President Joe Biden will nominate Jill Hruby, former director of the Sandia National Laboratories, to lead the National Nuclear Security Administration, the White House said this week.
Hruby led Sandia for about two years during the Barack Obama administration, from mid-2015 to mid-2017. Since then, she has worked as an independent consultant, logging time on federal advisory boards such as the Defense Programs Advisory Board, and nonprofits including the Washington, D.C.-based Nuclear Threat Initiative.
Hruby spent more than 30 years working at Sandia, holding positions in weapons and nonproliferation programs before rising to lead the labs network. She has a master’s degree in mechanical engineering from the University of California at Berkeley.

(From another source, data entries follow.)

Relaxed structures: Fe3Ga

In Fe3Ga, every Fe atom was replaced by Mn, Zr or Ru. Each began in the structure of Fe3Ga, and the atoms and the lattice relaxed within its symmetry.

Fe3Ga (Pm-3m), spin-polarized, relaxed in LDA (Quantum ESPRESSO):
{"group": "Pm-3m", "cell": {"a": 3.551}, "sites": [["Fe", "3c", 0, 0.5, 0.5], ["Ga", "1a", 0, 0, 0]]}

Fe3Ga (Pm-3m), spin-polarized, relaxed in revTPSS (VASP):
{"group": "Pm-3m", "cell": {"a": 3.605}, "sites": [["Fe", "3c", 0, 0.5, 0.5], ["Ga", "1a", 0, 0, 0]]}

Mn3Ga (Pm-3m), spin-polarized, relaxed in r2SCAN (VASP):
{"group": "Pm-3m", "cell": {"a": 3.838}, "sites": [["Ga", "1a", 0, 0, 0], ["Mn", "3c", 0, 0.5, 0.5]]}

Mn3Ga (Pm-3m), spin-polarized, relaxed in LDA (Quantum ESPRESSO):
{"group": "Pm-3m", "cell": {"a": 3.536}, "sites": [["Ga", "1a", 0, 0, 0], ["Mn", "3c", 0, 0.5, 0.5]]}

Mn3Ga (Pm-3m), spin-polarized, relaxed in revTPSS (VASP):
{"group": "Pm-3m", "cell": {"a": 3.603}, "sites": [["Ga", "1a", 0, 0, 0], ["Mn", "3c", 0, 0.5, 0.5]]}

Zr3Ga (Pm-3m), relaxed in r2SCAN (VASP):
{"group": "Pm-3m", "cell": {"a": 4.344}, "sites": [["Ga", "1a", 0, 0, 0], ["Zr", "3c", 0, 0.5, 0.5]]}

Zr3Ga (Pm-3m), relaxed in PBEsol (VASP):
{"group": "Pm-3m", "cell": {"a": 4.296}, "sites": [["Ga", "1a", 0, 0, 0], ["Zr", "3c", 0, 0.5, 0.5]]}

Zr3Ga (Pm-3m), relaxed in LDA (Quantum ESPRESSO):
{"group": "Pm-3m", "cell": {"a": 4.253}, "sites": [["Ga", "1a", 0, 0, 0], ["Zr", "3c", 0, 0.5, 0.5]]}

Zr3Ga (Pm-3m), relaxed in revTPSS (VASP):
{"group": "Pm-3m", "cell": {"a": 4.31}, "sites": [["Ga", "1a", 0, 0, 0], ["Zr", "3c", 0, 0.5, 0.5]]}

Ru3Ga (Pm-3m), unstable to distortion according to a learned potential, relaxed in PBEsol (VASP):
{"group": "Pm-3m", "cell": {"a": 3.787}, "sites": [["Ga", "1a", 0, 0, 0], ["Ru", "3c", 0, 0.5, 0.5]]}

Ru3Ga (Pm-3m), unstable to distortion according to a learned potential, relaxed in LDA (Quantum ESPRESSO):
{"group": "Pm-3m", "cell": {"a": 3.759}, "sites": [["Ga", "1a", 0, 0, 0], ["Ru", "3c", 0, 0.5, 0.5]]}

Ru3Ga (Pm-3m), unstable to distortion according to a learned potential, relaxed in revTPSS (VASP):
{"group": "Pm-3m", "cell": {"a": 3.796}, "sites": [["Ga", "1a", 0, 0, 0], ["Ru", "3c", 0, 0.5, 0.5]]}

Ru3Ga (Pm-3m), held on the lattice of Fe3Ga, relaxed in r2SCAN (VASP):
{"group": "Pm-3m", "cell": {"a": 3.64}, "sites": [["Ga", "1a", 0, 0, 0], ["Ru", "3c", 0, 0.5, 0.5]]}

Ru3Ga (Pm-3m), held on the lattice of Fe3Ga, relaxed in PBEsol (VASP):
{"group": "Pm-3m", "cell": {"a": 3.6}, "sites": [["Ga", "1a", 0, 0, 0], ["Ru", "3c", 0, 0.5, 0.5]]}

Ru3Ga (Pm-3m), held on the lattice of Fe3Ga, relaxed in LDA (Quantum ESPRESSO):
{"group": "Pm-3m", "cell": {"a": 3.552}, "sites": [["Ga", "1a", 0, 0, 0], ["Ru", "3c", 0, 0.5, 0.5]]}

Ru3Ga (Pm-3m), held on the lattice of Fe3Ga, relaxed in revTPSS (VASP):
{"group": "Pm-3m", "cell": {"a": 3.606}, "sites": [["Ga", "1a", 0, 0, 0], ["Ru", "3c", 0, 0.5, 0.5]]}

Hruby would be the second woman to lead DOE’s semi-autonomous National Nuclear Security Administration (NNSA). The first was Lisa Gordon-Hagerty, Hruby’s predecessor. Biden had not made Hruby’s nomination official at deadline Friday for Nuclear Security & Deterrence Monitor. The Senate Armed Services Committee will have to approve her nomination after a hearing, which also had not been scheduled at deadline.
Sources have told the Monitor that the Biden administration also considered Madelyn Creedon, a deputy NNSA administrator, for the top DOE nuclear-weapons job, but that Creedon removed herself from the running.
Meanwhile, some former government officials wrote a letter to Secretary of Energy Jennifer Granholm urging her to give Gordon-Hagerty an encore at NNSA, sources said this week. Gordon-Hagerty was squeezed out of the government in November by former Secretary of Energy Dan Brouillette. NNSA administrators often stay on after a presidential transition.